Default rules in /etc/nginx/conf.d/default.conf
server {
listen 80 default_server;
server_name localhost;
location / {
root /usr/share/nginx/html;
index index.html index.htm;
}
Custom rule in /etc/nginx/conf.d/sslredirect.conf
server {
listen 80;
server_name wconnector.com;
return 301 https://$server_name$request_uri;
}
Another custom rule which works fine /etc/nginx/conf.d/wconnector.conf
server {
listen 443 ssl;
server_name wconnector.com;
ssl_certificate /etc/ssl/certs/nginx-selfsigned.crt;
ssl_certificate_key /etc/ssl/private/nginx-selfsigned.key;
location / {
proxy_set_header X-Forwarded-For $proxy_add_x_forwarded_for;
proxy_set_header X-Forwarded-Proto $scheme;
proxy_pass http://127.0.0.1:8000/;
}
}
nginx -T
lists out confs in the order: default.conf, sslredirect.conf, wconnector.conf.

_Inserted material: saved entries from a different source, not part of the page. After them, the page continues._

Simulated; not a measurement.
{"formula": "Ag5Co2F12", "space_group": "C2/m", "property": "band gap and magnetic moments under pressure", "method": {"name": "r²SCAN+U (U = 2.3 eV on Co), from cells of slightly less and more volume with the shape and atoms relaxed, at 0 K", "program": "dft", "known_error": "In our tests of r²SCAN on nine mostly stiff crystals without moments, the gap's dE/d ln V was on average 1.0 eV from the measured one and its dE/dP 7 meV per GPa, though a soft crystal's error per GPa can be many times that, and those tests say nothing of a magnet's slopes."}, "notes": ["The remaining notes are on the crystal's structure and ground state.", "r²SCAN+U can choose the wrong magnetic order, or give one to a crystal that really has none."], "caution": "The crystal's structure or ground state is in some doubt; see the notes after the results.", "values": {"gap_slope_with_pressure_meV_per_GPa": -84.9, "gap_slope_with_log_volume_eV": 4.2, "least_direct_gap_slope_with_log_volume_eV": 4.29, "log_moment_slope_with_log_volume": 0.28, "hydrostatic_bulk_modulus_GPa": 49.5}, "structure": {"cell": {"a": 12.495, "b": 6.1, "c": 7.482, "beta": 108.69}, "sites": [["Ag", "2a", 0, 0, 0], ["Ag", "4i", 0.2948, 0, 0.106], ["Ag", "4i", 0.3007, 0, 0.6908], ["Co", "4h", 0, 0.2487, 0.5], ["F", "4i", -0.0063, 0, 0.3292], ["F", "4i", 0.5037, 0, 0.6759], ["F", "8j", 0.1345, 0.2344, 0.0663], ["F", "8j", 0.1549, 0.2637, 0.5726]], "relaxed_in": "r²SCAN+U (U = 2.3 eV on Co)", "starting_structure": "a calculated one from the Alexandria database"}, "ground_state": {"method": "r²SCAN+U", "program": "dft", "energy_above_hull_meV_per_atom": 21, "band_gap_eV": 0.17, "magnetic_order": "antiferromagnetic"}, "notes_on_the_results": {"notes": ["With 1% less and more volume (steps of 0.01 in ln V), and the shape and atoms relaxed, in the same magnetic order, the pressure changes by +0.50 and −0.49 GPa, which is a bulk modulus of 49.5 GPa. Each 1% of volume changes a by 0.20%, b by 0.09% and c by 0.72%, and the angles too.", "The r²SCAN+U gap changes by −42 meV when squeezed and by +42 meV when stretched, so dE/d ln V is 4.20 eV and dE/dP is −84.9 meV per GPa.", "The least direct gap changes by −43 meV when squeezed and by +43 meV when stretched, so its dE/d ln V is 4.29 eV and its dE/dP is −86.6 meV per GPa.", "The integral of the spin density's size, which is 0.47 μB per atom, changes by −0.33% when squeezed and by +0.22% when stretched, so d ln m/d ln V is 0.28.", "The remaining notes are on the crystal's structure and ground state.", "The crystal has moments on Ag, which has no U, and in our tests on such compounds so narrow a gap in r²SCAN+U was typically a seventh of HSE06's."]}, "run_times": {"this_property": ["r²SCAN+U relaxation in a fixed cell, 9 runs (38 atoms, 72 k-points, spin-polarised): from 61 s (1 step) to 4.7 min (6 steps) on 16 vCPUs, summing to 25 min.", "r²SCAN+U single point with band energies, 3 runs (38 atoms, 72 k-points, bands at 97 k-points, spin-polarised): 2.3 to 4.8 min each on 16 vCPUs (Intel Xeon), summing to 10 min.", "Together these used 9.5 vCPU-hours."]}}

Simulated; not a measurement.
{"formula": "IrCu5Zn6", "space_group": "Cmmm", "property": "orbital make-up of the electronic states", "method": {"name": "r²SCAN, with Löwdin's projections of the states", "program": "our DFT code", "known_error": "In our tests on 61 crystals, our DFT code and VASP agreed within 0.05 eV on a centre and 1 point on a share nine times in ten, but another choice of orbitals often changes a share by 10 to 60% of itself, and typically moves a centre by 0.1 eV, or by 0.3 for an early metal's d and 0.7 for a metal's p."}, "notes": ["Our DFT code projects the states on free atoms' orbitals, made orthogonal by Löwdin's method, and our own script averages over energy, so counts and shares are approximate.", "A shell's centre is the mean energy of the middle 80% of its filled states, over all its element's atoms, and its marks are the means around their 10% and 90% points. Its count includes its share of the bonds, so a formally empty shell has one too.", "In our tests against measurement (in arXiv:1505.05245 and arXiv:2007.11150), r²SCAN put the d states of Zn and Cd 1.6 to 3.2 eV too high.", "Energies are from the Fermi level, and states are counted down to −12 eV, or −17 for Zn 3d. A shell may have gaps between its marks, so its centre is a mean and needn't be a level. Weight in a distant band can pull a mark far out, and the centre too.", "Densities of states are of both spins, and are converged to about 5%, except beside narrow peaks and in dips. Those at the Fermi level are averaged over about 0.1 eV, so beside a steep edge they take in its tail.", "These states are calculated without spin–orbit coupling, which would split Ir 5d."], "caution": "Some of these results are doubtful; see the notes after them.", "structure": {"cell": {"a": 3.772, "b": 11.374, "c": 7.104}, "sites": [["Ir", "2a", 0, 0, 0], ["Cu", "2d", 0, 0, 0.5], ["Cu", "4i", 0, 0.3295, 0], ["Cu", "4j", 0, 0.33, 0.5], ["Zn", "4l", 0, 0.5, 0.2542], ["Zn", "8n", 0, 0.1664, 0.2522]], "relaxed_in": "r²SCAN", "starting_structure": "a calculated one from the Alexandria database"}, "values": {"filled_shells": {"Ir 5d": {"electrons_per_atom": 8.6, "centre_eV": -2.72, "lower_mark_eV": -5.7, "upper_mark_eV": -0.9}, "Cu 3d": {"electrons_per_atom": 9.8, "centre_eV": -3.41, "lower_mark_eV": -4.6, "upper_mark_eV": -2.5}, "Zn 3d": {"electrons_per_atom": 10.0, "centre_eV": -7.76, "lower_mark_eV": -8.3, "upper_mark_eV": -7.1}}, "states_at_the_fermi_level_per_eV_per_atom": 0.32, "mean_states_per_eV_per_atom_in_ranges_from_the_fermi_level": {"−1.5 to 0 eV": 0.33, "−0.3 to 0 eV": 0.32, "0 to 0.3 eV": 0.3, "0 to 1.5 eV": 0.26}, "shares_at_the_fermi_level_percent": {"Ir 5d": 19, "Cu 3d": 13, "Zn 3d": 1, "the rest": 66}, "states_at_the_fermi_level_per_eV_per_atom_of_its_element": {"Ir 5d": 0.73, "Cu 3d": 0.097, "Zn 3d": 0.008}}, "ground_state": {"method": "r²SCAN", "program": "our DFT code", "energy_above_hull_meV_per_atom": 33, "magnetic_order": "none"}, "notes_on_the_results": {"notes": ["Within 1.5 eV of the Fermi level the density of states, per eV and atom and averaged over about 0.1 eV, is highest (0.40) at −1.15 eV. Within 1.5 eV of the Fermi level it is lowest (0.23) at the upper end of that range.", "The rest of the states lies in shells that aren't named, such as most elements' outer s, or in no orbital, as between the atoms. At the Fermi level it is so large that the named shells are a poor description. Most metals' empty p shells aren't projected on, so their neighbours' counts and shares take in part of that weight."]}, "run_times": {"this_property": ["Our DFT code, r²SCAN single point with density of states (12 atoms, 500 k-points, 3,240-point k-mesh for the density of states): 61 s on 16 vCPUs (AMD EPYC)."]}}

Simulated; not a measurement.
{"formula": "CsNiPdF5", "space_group": "Imma", "property": "magnetic ground state among collinear orders", "method": {"name": "r²SCAN+U (U = 2.4 eV on Ni)", "program": "dft", "known_error": "On oxides and halides with a U in our tests, it told rightly whether a magnet has a net moment or is an antiferromagnet in 158 of 184, missed measured ordered moments by 0.3 μB on average, and gave an order to 10 of 11 that really have none. Its competing phases and elements may have used one too. Put on one zero, their energies agreed within 0.13 meV per atom in nine of ten, but about one magnetic run in fifty ended in another state."}, "notes": ["The moments are spins alone, and a site's is that within a sphere whose radius is about 0.4 of its atom's shortest bond.", "In our tests on five chlorides and bromides, the gap in r²SCAN with a U was up to 1.5 eV too narrow. We have tested no fluoride, whose gap may be several eV too narrow."], "caution": "Some of these results are doubtful; see the notes after them.", "structure": {"cell": {"a": 6.464, "b": 7.544, "c": 10.553}, "sites": [["Cs", "4e", 0, 0.25, 0.6179], ["Ni", "4a", 0, 0, 0], ["Pd", "4c", 0.25, 0.25, 0.25], ["F", "4e", 0, 0.25, 0.9308], ["F", "16j", 0.2291, 0.0638, 0.1196]], "relaxed_in": "r²SCAN+U (U = 2.4 eV on Ni)", "starting_structure": "a calculated one from the Materials Project"}, "values": {"magnetic_order": "antiferromagnetic", "kind_of_order_is_decided_in_this_method": true, "net_moment_μB_per_formula_unit": 0.0, "site_moments_μB": {"Ni": [1.74, -1.74]}, "list_of_orders": [{"order": "the ground state's order (spins opposed in all of the Ni–Ni pairs at 3.77 Å and all at 6.19 Å)", "energy_meV_per_magnetic_atom": -6.7}, {"order": "spins opposed in all of the Ni–Ni pairs at 3.77 Å and half at 6.19 Å", "energy_meV_per_magnetic_atom": -5.7}, {"order": "spins opposed in all of the Ni–Ni pairs at 3.77 Å and none at 6.19 Å", "energy_meV_per_magnetic_atom": -4.6}, {"order": "spins opposed in half of the Ni–Ni pairs at 3.77 Å and half at 6.19 Å", "energy_meV_per_magnetic_atom": -2.4}, {"order": "parallel spins", "energy_meV_per_magnetic_atom": 0}]}, "ground_state": {"method": "r²SCAN+U", "program": "dft", "energy_above_hull_meV_per_atom": 0}, "notes_on_the_results": {"notes": ["By their coarse meshes of k-points, the list's energies can be several meV off.", "Spins are opposed in all of the Ni–Ni pairs at 3.77 Å. The spins form alternating (011) layers, 3.1 Å apart.", "This is the lowest state found from eight collinear starts. The list's distances and energies, per Ni, are from rougher runs with fewer k-points, on the structure relaxed from parallel spins. With the full k-points, and relaxed only where that promised a gain, this state lies 6.7 meV per Ni below parallel spins. Relaxing this order promised next to no gain, so its structure is the one to which the parallel start relaxed. The list leaves out further states, from +0.8 up."]}}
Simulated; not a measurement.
{"formula": "Sr4GaBi", "space_group": "C2/c", "property": "magnetic moments under pressure", "method": {"name": "r²SCAN, from cells of slightly less and more volume with the shape and atoms relaxed, at 0 K", "program": "dft", "known_error": "In our tests of r²SCAN on three strongly magnetic metals, the net moment's fall with pressure was within 12% of the measured one in two of them, but three times too small in YFe₂, and in 29 crystals whose d ln m/d ln V was 1 or more, another meta-GGA found no magnetic order in half, and typically differed by a factor of two in the rest."}, "notes": ["The values leave out spin–orbit coupling."], "caution": "Some of these results are doubtful; see the notes after them.", "structure": {"cell": {"a": 10.421, "b": 14.965, "c": 7.292, "beta": 121.7}, "sites": [["Sr", "8f", 0.1181, 0.1742, 0.09], ["Sr", "8f", 0.2081, 0.4401, 0.2813], ["Ga", "4e", 0, 0.0007, 0.25], ["Bi", "4e", 0, 0.6351, 0.25]], "relaxed_in": "r²SCAN", "starting_structure": "a calculated one from the Alexandria database"}, "values": {"log_moment_slope_with_log_volume": 0.34, "hydrostatic_bulk_modulus_GPa": 20.5}, "ground_state": {"method": "r²SCAN", "program": "dft", "energy_above_hull_meV_per_atom": 51, "magnetic_order": "ferromagnetic", "kind_of_order_is_decided_in_this_method": false}, "notes_on_the_results": {"notes": ["With 2% less and more volume (steps of 0.02 in ln V), and the shape and atoms relaxed, in the same magnetic order, the pressure changes by +0.42 and −0.40 GPa, which is a bulk modulus of 20.5 GPa. Each 1% of volume changes a by 0.41%, b by 0.32% and c by 0.48%, and the angles too.", "The integral of the spin density's size, which is 0.19 μB per atom, changes by −0.73% when squeezed and by +0.61% when stretched, so d ln m/d ln V is 0.34. The net moment changes by −0.001 and 0.000 μB per formula unit.", "Its elastic constants didn't settle whether the structure is mechanically stable, and these results are for it with its symmetry kept.", "The remaining notes are on the crystal's structure and ground state.", "The magnetic order is undecided, since a rougher run with opposed spins, which are slight within the atomic spheres, ended near or below parallel spins and wasn't followed up. DFT often gives a metal weak moments that the real one lacks, so this one's may not be real."]}, "run_times": {"this_property": ["r²SCAN relaxation in a fixed cell, 7 runs (12 atoms, 192 k-points, spin-polarised): from 29 s (2 steps) to 3.1 min (3 steps) on 16 vCPUs, summing to 14 min."]}}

The order of config files does not matter in nginx. When it comes to requests sent to port 80 in your config, the important part is the Host
header.
Depending on the Host
header the respective server directive processes the request. In case of http://wconnector.com
the /etc/nginx/conf.d/sslredirect.conf
server directive processes the request and shall properly redirect to https://wconnector.com
In case of any other host, the server directive in /etc/nginx/conf.d/default.conf
processes the request since it specifies default_server
in listen
for port 80
.
If you don't need the /etc/nginx/conf.d/default.conf
config file, it is safe to remove it altogether. nginx will start and process requests just fine.